**WHAT TO DO**:
All the entries below should be reproduced exactly.

**MATERIAL SHOWN**:

First-principles data

* tetragonal Pt₂Si (I4/mmm, #139), at a pressure of 8 GPa: DFT (PBE) calculated energy gap 0.00 eV
* rhombohedral VMo₂B₆ (R3̄m, #166): DFT (PBEsol) calculated energy gap 0.00 eV
* trigonal SrGaSnH (P3m1, #156), (0001)-plane biaxial strain: +1.6%, cell clamped out of plane: PBE+D3(BJ) calculated energy gap 0.31 eV
* tetragonal Pt₂CuAg (P4/mmm, #123): LDA (VWN) calculated energy gap 0.00 eV
* ZnSiN2 (P3m1), +1% biaxial strain in the (10-10) plane: GLLB-SC calculated energy gap 1.79 eV
* tetragonal ScYN₂ (P4/nmm, #129): vdW-DF calculated energy gap 0.17 eV
* GaInN2 (R3m): mBJ calculated energy gap 1.28 eV; vs observed: In0.5Ga0.5N (alloy, wurtzite, P63mc): band gap 1.75 eV (film, 295 K, optical absorption)
* rhombohedral GeC (R3̄m, #166), biaxially strained by +2.4% in the (0001) plane: GFN1-xTB (tight binding) calculated energy gap 1.05 eV
* cubic Na₄I₃F (Pm3̄m, #221): HSE06@PBE calculated energy gap 4.98 eV
* zinc blende InP (F4̄3m, #216), at a pressure of 6 GPa: DFT (PBEsol) calculated energy gap 0.96 eV; vs observed: InP (cubic (-43m), F-43m) at ambient pressure: band gap 1.35 eV
* matlockite-type BaFCl: DFT (PBE) calculated energy gap 5.45 eV
* Al4P3As (R3m): PBE0 calculated energy gap 2.68 eV
* half-Heusler TiNiSn (F-43m): GW (G₀W₀@PBE) calculated energy gap 0.72 eV
* trigonal SiC (P3m1, #156), (0001)-plane biaxial strain: +1.5%, cell clamped out of plane: GW (G₀W₀@PBE) calculated energy gap 1.45 eV; vs observed: unstrained SiC (3C): band gap 2.3 eV (indirect; same value listed for 0 K and room temperature)
* B1 CaS, biaxially strained by +1.5% in the (001) plane: PBE0 calculated energy gap 4.32 eV; vs observed: unstrained CaS (Fm-3m): band gap 4.4 eV
* B3 AlP, at a pressure of 1.5 GPa: HSE06 hybrid DFT calculated energy gap 2.34 eV; vs observed: AlP (zincblende, F-43m) at ambient pressure: band gap 2.45 eV (298 K, indirect)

**SOLUTION FOR THIS EXERCISE**:
First-principles data

* tetragonal Pt₂Si (I4/mmm, #139), at a pressure of 8 GPa: DFT (PBE) calculated energy gap 0.00 eV
* rhombohedral VMo₂B₆ (R3̄m, #166): DFT (PBEsol) calculated energy gap 0.00 eV
* trigonal SrGaSnH (P3m1, #156), (0001)-plane biaxial strain: +1.6%, cell clamped out of plane: PBE+D3(BJ) calculated energy gap 0.31 eV
* tetragonal Pt₂CuAg (P4/mmm, #123): LDA (VWN) calculated energy gap 0.00 eV
* ZnSiN2 (P3m1), +1% biaxial strain in the (10-10) plane: GLLB-SC calculated energy gap 1.79 eV
* tetragonal ScYN₂ (P4/nmm, #129): vdW-DF calculated energy gap 0.17 eV
* GaInN2 (R3m): mBJ calculated energy gap 1.28 eV; vs observed: In0.5Ga0.5N (alloy, wurtzite, P63mc): band gap 1.75 eV (film, 295 K, optical absorption)
* rhombohedral GeC (R3̄m, #166), biaxially strained by +2.4% in the (0001) plane: GFN1-xTB (tight binding) calculated energy gap 1.05 eV
* cubic Na₄I₃F (Pm3̄m, #221): HSE06@PBE calculated energy gap 4.98 eV
* zinc blende InP (F4̄3m, #216), at a pressure of 6 GPa: DFT (PBEsol) calculated energy gap 0.96 eV; vs observed: InP (cubic (-43m), F-43m) at ambient pressure: band gap 1.35 eV
* matlockite-type BaFCl: DFT (PBE) calculated energy gap 5.45 eV
* Al4P3As (R3m): PBE0 calculated energy gap 2.68 eV
* half-Heusler TiNiSn (F-43m): GW (G₀W₀@PBE) calculated energy gap 0.72 eV
* trigonal SiC (P3m1, #156), (0001)-plane biaxial strain: +1.5%, cell clamped out of plane: GW (G₀W₀@PBE) calculated energy gap 1.45 eV; vs observed: unstrained SiC (3C): band gap 2.3 eV (indirect; same value listed for 0 K and room temperature)
* B1 CaS, biaxially strained by +1.5% in the (001) plane: PBE0 calculated energy gap 4.32 eV; vs observed: unstrained CaS (Fm-3m): band gap 4.4 eV
* B3 AlP, at a pressure of 1.5 GPa: HSE06 hybrid DFT calculated energy gap 2.34 eV; vs observed: AlP (zincblende, F-43m) at ambient pressure: band gap 2.45 eV (298 K, indirect)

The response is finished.